What to do
Going by the blog post below about writing a derashah, say whether each of these statements agrees with it. Reply yes or no to each and quote the exact words that decide it. (a) The Christopher Hitchens piece that the blogger saw on Slate dates from 2011. (b) The blogger holds that a derashah must have a point of view. (c) The blogger describes writing a good derashah as easy.

Text excerpt
□ □ □
Monday, December 19, 2011

Christopher Hitchens' lessons on writing a derashah

[Not sure how I feel about this: Bringing the Kotel to You at Life in Israel]

I saw the following in Christopher Hitchens' 2004 bashing of Michael Moore on Slate. It's an attack on Moore's style of documentary, but it's also a very good point regarding the way a rabbi sermonizes:

I know, thanks, before you tell me, that a documentary must have a "POV" or point of view and that it must also impose a narrative line. But if you leave out absolutely everything that might give your "narrative" a problem and throw in any old rubbish that might support it, and you don't even care that one bit of that rubbish flatly contradicts the next bit, and you give no chance to those who might differ, then you have betrayed your craft. If you flatter and fawn upon your potential audience, I might add, you are patronizing them and insulting them. By the same token, if I write an article and I quote somebody and for space reasons put in an ellipsis like this (…), I swear on my children that I am not leaving out anything that, if quoted in full, would alter the original meaning or its significance. Those who violate this pact with readers or viewers are to be despised.

Two points here:
1. Certainly, a derashah must have a point of view. However, a derashah which only presents that view and fails to point out and address opposition is simplistic and dishonest.

2. Sources must be cited honestly. Quoting half of a midrash or a commentary because that supports your contention, but omitting the rest without so much as pointing out the problem, is, indeed, dishonest.

A good derashah, in my point of view, acknowledges complexity and addresses it with nuance, and uses sources without abusing them. Writing a good derashah is hard work. No wonder my Thursdays were such nightmares when I was in the rabbinate...
□ □ □
Data for analysis
crystal & case & method & remark & result \\
\hline
incoming H atom adsorbed on Ru(0001) with 5.9 CH3 per nm² already on the surface & 1.02 nm² cell & r²SCAN+rVV10//rev-vdW-DF2 & the same calculation in rev-vdW-DF2 missed its lab check on clean surfaces & formation energy (against H2(g)) -0.60 eV; change in adsorption energy from the clean surface (positive if weaker) 0.13 eV \\
CHCO adsorbed on Mo(110) & - & RPBE//rev-vdW-DF2 & the same calculation in rev-vdW-DF2 missed its lab check & formation energy (against CH4(g), H2O(g) and H2(g)) 2.09 eV \\
one extra H2O molecule (intact or dissociated into two OH groups) in a-InGaZnO4 (cooling rate 270 K/ps) & at a site beside a void where it rests at charge 0 as two hydroxyls, with O bonded to Ga at 1.88 Å, In at 2.14 Å, and O bonded to Ga at 1.90 Å, In at 2.24 Å, Fermi level at the conduction band minimum, against water vapour & DD-PBE0 & a learned potential made the glass; not checked against measurements, and a related check on crystals missed; without dispersion; one site in one model; includes a lasting rearrangement of the glass & formation energy (charge 0) -1.24 eV \\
□ □ □
Solution to the problem
(a) No: "Christopher Hitchens' 2004 bashing of Michael Moore on Slate".
(b) Yes: "Certainly, a derashah must have a point of view."
(c) No: "Writing a good derashah is hard work."